Source extract.
In the three and six months ended June 30, 2009, we realized net losses of $42.4 million and $121.7 million, respectively, from the settlement of natural gas hedge contracts, which were recorded as increases to the cost of gas, compared to net gains of $17.0 million and $21.3 million, respectively, for the three and six months ended June 30, 2008, which were recorded as decreases to the cost of gas.  The currency exchange rate in all foreign currency forward purchase contracts is included in our purchased cost of gas at settlement; therefore, no gain or loss is recorded from the settlement of those contracts.  We settled our $50 million interest rate swap in March 2009 concurrent with our issuance of the underlying long-term debt and realized a $10.1 million effective hedge loss, which will be amortized to interest expense over the term of the debt.
 
We are exposed to derivative credit risk primarily through securing pay-fixed natural gas commodity swaps to hedge the risk of price increases for our natural gas purchases on behalf of customers.  We utilize master netting arrangements through International Swaps and Derivatives Association contracts to minimize this risk along with collateral support agreements with counterparties based on their credit ratings.  In certain cases we require guarantees or letters of credit in order for a counterparty to meet our credit requirements.

Exercise.
In the hedging passage, how much of an effective hedge loss came from settling the $50 million interest rate swap in March 2009?

Dataset.
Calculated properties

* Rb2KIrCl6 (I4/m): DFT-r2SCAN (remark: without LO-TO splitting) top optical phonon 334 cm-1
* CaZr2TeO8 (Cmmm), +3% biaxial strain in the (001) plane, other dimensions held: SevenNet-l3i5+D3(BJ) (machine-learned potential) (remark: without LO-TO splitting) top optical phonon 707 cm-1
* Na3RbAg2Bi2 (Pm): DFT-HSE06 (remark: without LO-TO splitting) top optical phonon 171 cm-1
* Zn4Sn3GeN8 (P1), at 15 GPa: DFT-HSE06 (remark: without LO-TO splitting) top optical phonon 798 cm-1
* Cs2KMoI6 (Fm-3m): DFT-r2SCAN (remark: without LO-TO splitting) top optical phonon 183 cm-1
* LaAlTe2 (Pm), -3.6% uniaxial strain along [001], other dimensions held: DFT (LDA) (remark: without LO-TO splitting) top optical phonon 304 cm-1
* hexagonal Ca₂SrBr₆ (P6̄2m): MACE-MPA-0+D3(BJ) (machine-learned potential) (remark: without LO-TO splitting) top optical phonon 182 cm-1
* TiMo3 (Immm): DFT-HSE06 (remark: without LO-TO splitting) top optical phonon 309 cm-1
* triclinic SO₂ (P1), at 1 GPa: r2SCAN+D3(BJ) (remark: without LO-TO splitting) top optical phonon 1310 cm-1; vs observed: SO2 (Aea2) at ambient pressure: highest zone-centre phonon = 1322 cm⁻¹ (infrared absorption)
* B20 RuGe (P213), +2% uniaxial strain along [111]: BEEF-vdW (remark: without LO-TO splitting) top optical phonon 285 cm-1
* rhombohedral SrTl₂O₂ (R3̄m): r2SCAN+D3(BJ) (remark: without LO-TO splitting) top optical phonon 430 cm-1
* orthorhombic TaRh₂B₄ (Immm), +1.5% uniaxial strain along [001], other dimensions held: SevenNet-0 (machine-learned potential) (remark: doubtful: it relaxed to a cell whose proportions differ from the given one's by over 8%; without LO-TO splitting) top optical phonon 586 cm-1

---

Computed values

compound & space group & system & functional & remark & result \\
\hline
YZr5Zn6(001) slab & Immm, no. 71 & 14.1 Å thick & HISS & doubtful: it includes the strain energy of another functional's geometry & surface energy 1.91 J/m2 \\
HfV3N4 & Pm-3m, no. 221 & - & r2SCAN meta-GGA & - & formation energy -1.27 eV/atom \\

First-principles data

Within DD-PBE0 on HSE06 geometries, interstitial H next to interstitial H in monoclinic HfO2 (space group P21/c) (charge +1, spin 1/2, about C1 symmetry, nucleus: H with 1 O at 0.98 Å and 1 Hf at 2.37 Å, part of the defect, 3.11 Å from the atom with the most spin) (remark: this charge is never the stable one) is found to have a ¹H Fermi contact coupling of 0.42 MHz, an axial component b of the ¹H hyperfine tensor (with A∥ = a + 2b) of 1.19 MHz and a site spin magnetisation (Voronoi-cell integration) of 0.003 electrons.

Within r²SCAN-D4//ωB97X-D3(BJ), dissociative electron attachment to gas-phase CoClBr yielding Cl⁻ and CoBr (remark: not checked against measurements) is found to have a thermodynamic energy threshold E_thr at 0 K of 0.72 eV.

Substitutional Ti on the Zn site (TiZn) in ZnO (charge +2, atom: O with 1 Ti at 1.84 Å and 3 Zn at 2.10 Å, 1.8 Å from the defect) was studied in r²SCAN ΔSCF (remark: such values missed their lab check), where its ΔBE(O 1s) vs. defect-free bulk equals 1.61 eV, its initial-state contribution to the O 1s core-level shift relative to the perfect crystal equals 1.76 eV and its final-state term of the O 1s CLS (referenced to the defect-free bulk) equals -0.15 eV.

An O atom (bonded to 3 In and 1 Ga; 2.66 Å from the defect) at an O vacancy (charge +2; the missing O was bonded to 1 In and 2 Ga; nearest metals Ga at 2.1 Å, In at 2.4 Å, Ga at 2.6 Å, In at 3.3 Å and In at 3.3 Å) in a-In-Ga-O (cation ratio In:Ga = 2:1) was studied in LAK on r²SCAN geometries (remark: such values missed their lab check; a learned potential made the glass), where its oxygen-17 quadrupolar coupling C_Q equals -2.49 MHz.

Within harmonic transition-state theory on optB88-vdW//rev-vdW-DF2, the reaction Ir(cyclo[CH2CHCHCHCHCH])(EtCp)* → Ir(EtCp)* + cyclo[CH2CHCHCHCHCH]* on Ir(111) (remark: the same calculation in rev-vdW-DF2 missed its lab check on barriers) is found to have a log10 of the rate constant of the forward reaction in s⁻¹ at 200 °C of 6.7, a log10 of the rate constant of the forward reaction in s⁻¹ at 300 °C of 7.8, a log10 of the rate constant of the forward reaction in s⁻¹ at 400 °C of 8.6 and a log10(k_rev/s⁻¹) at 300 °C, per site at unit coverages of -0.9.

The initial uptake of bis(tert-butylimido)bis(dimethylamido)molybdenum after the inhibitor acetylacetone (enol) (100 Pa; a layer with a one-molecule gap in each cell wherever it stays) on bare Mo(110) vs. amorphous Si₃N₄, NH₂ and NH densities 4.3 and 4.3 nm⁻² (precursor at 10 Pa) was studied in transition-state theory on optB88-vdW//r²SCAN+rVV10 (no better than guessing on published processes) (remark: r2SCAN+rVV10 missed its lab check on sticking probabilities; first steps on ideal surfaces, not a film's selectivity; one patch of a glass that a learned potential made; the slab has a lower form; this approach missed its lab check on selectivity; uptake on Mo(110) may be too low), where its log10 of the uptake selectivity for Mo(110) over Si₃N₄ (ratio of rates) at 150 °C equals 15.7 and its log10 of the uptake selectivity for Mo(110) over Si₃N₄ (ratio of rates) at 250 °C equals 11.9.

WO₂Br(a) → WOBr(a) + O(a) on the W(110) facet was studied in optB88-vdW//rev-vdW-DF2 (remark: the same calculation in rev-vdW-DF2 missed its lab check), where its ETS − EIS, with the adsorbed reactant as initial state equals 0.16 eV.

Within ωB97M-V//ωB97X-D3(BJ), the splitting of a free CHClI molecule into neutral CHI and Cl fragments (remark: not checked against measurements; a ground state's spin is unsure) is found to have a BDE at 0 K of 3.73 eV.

Answer to this problem.
$10.1 million